Some of us have seen bikes "to die for." When I was a teenager, almost anything with a frame made from Reynolds 531 tubing and Campagnolo components would have been, if not Nirvana, then a ticket to it.
Speaking of which: A year before he offed himself, Kurt Cobain expressed shock at ticket prices for his band's concerts: $17-18. In today's dollars, those prices would be double that amount. At the time, other acts charged anywhere from 50 to 75 dollars for the privilege of attending one of their shows.
Anyway, what I said in the first paragraph might, for some of you, beg the question of whether any bike is worth dying for. Or, to follow this line of thinking, worth killing for.

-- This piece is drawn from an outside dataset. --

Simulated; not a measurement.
{"formula": "Y2Ir4CuSi3", "space_group": "P-4m2", "property": "optical response and colour of a metal", "method": {"name": "r²SCAN", "program": "dft", "known_error": "In our tests on 21 metals, its reflectance near 633 nm missed the measured one by 4 percentage points in the median, but by 19 to 28 in copper, TiN and AuAl₂, and in an earlier test by 38 in VN."}, "notes": ["The spectrum is that of independent particles, without local fields or spin–orbit coupling. The free electrons' damping isn't calculated, but taken as 0.1 eV. The transitions between bands are smeared by 0.1 eV, and their lifetimes, which would smooth peaks and dips, are left out.", "A reflectance is a flat surface's at normal incidence, and the colour is that of its mirror reflection in daylight. They and ε are means over polarisations. The film is free-standing and has that mean ε, and the sunlight is AM1.5G. The sphere is far smaller than the wavelength, and a value for a range is a mean over photon energy.", "The lowest plasmon is taken as the first energy at which ε₁ rises through zero with an ε₂ under 2, or under 5 if that zero is sharp. The strongest peak of energy loss can lie far higher. Over 8 eV ε₁ often grazes zero, so the plasmon can be many eV wide, and another zero could have counted. Its energy hasn't been tested against measurement."], "structure": {"cell": {"a": 4.089, "c": 9.907}, "sites": [["Y", "2g", 0, 0.5, 0.2548], ["Ir", "1a", 0, 0, 0], ["Ir", "1b", 0.5, 0.5, 0], ["Ir", "2g", 0, 0.5, 0.6352], ["Cu", "1c", 0.5, 0.5, 0.5], ["Si", "1d", 0, 0, 0.5], ["Si", "2g", 0, 0.5, 0.8712]], "relaxed_in": "r²SCAN", "starting_structure": "a calculated one from the Alexandria database"}, "values": {"unscreened_plasma_energy_of_free_electrons_eV": 3.44, "least_unscreened_plasma_energy_over_polarisations_eV": 2.27, "polarisation_of_plasmon_and_onset": "across c", "lowest_plasmon_eV": 19.05, "interband_onset_eV": null, "reflectance_percent": {"450 nm": 49, "550 nm": 53, "633 nm": 57, "650 nm": 57}, "permittivity_at_633_nm": {"ε1": -0.2, "ε2": 24}, "interband_ε2": {"0.5 eV": 43, "0.75 eV": 41, "1 eV": 39, "1.25 eV": 20, "1.5 eV": 21, "2 eV": 23, "3 eV": 14, "5 eV": 7.8}, "plasmonic_quality_−ε1/ε2_at_633_nm": 0.01, "colour_CIELAB": {"L*": 78, "a*": 2, "b*": 4, "C*": 5}, "sunlight_absorbed_by_an_opaque_piece_percent": 45, "daylight_through_a_10_nm_film_percent": 24, "width_of_hyperbolic_range_eV": 0.0, "absorption_of_a_small_sphere_in_water_um2_per_um3": {"400 to 700 nm": 15, "700 to 1350 nm": 5.2}, "mean_interband_ε2_from_800_to_2500_nm": 32}, "ground_state": {"method": "r²SCAN", "program": "dft", "energy_above_hull_meV_per_atom": 38, "magnetic_order": "none"}, "notes_on_the_results": {"notes": ["The free electrons' plasma energy is 3.44 eV (3.9 across c and 2.3 along c). The plasmon is given for light polarised across c, where the crystal conducts best. That polarisation's ε₁ first rises through zero at 1.10 eV, but with an ε₂ of 21 that is too damped to count as a plasmon. The lowest zero that is sharp, or has little loss, is the plasmon at 19.05 eV.", "Up to 8 eV, the mean ε₂ of the transitions between bands has a local peak of 26 at 1.8 eV. For light polarised across c, the ε₂ of the transitions between bands is already over 1 at 0.3 eV, the lowest energy that is looked at, so no onset is given. A clear window, in which it stays under 1 just above the plasmon, is looked for only where the plasmon lies under 5 eV.", "At 633 nm, depending on the polarisation, it reflects 58% across c and 55% along c, a contrast of 3 points.", "The absorption of a small sphere of it in water has no strong, clear peak between 0.5 and 5 eV, but rises to 49 μm² per μm³ by 5 eV. The sphere's plasmon needs ε₁ near −3.5 and a small ε₂.", "From 6.29 eV to 7.54 eV, ε₁ is negative for one polarisation and positive for another, and that is the widest of several such stretches. But to count as hyperbolic it has to be larger in size than ε₂ in both, and no such range is 0.05 eV wide. Within that stretch it comes nearest at 6.96 eV, where ε is 0.57 + 6.4i across c and −0.58 + 5.8i along c."]}, "run_times": {"this_property": ["r²SCAN single point with independent-particle optics (10 atoms, 384 k-points, 192-point k-mesh for the optics, 144 bands, k·p interpolation between the k-points): 1.8 min on 4 vCPUs (AMD EPYC)."]}}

That is what Bobby Peters asked Tellious Savalas Brown. Peters, however, was not merely posing a rhetorical question during a casual conversation. Rather, he was determining the course of 19-year-old Brown's life.
Three years ago, at a Columbus, Georgia bus stop, Brown fatally shot 60-year-old Roy Wilborn to steal his bicycle. Turns out, he'd committed an armed robbery of a restaurant and shot at said restaurant's employees. Oh, and the car he used to get to the crime scene, and wrecked in fleeing from it, was stolen--hijacked at gunpoint, to be exact.
The hijacking charge and more than a dozen others were dropped in a plea deal. But, as a penalty for killing a man for his bike, robbing the restaurant and shooting at employees, Judge Peters sentenced Brown to life with the possibility of parole--after 30 years.
"Why do all this?," the judge asked. "All over a bicycle? This just doesn't make sense."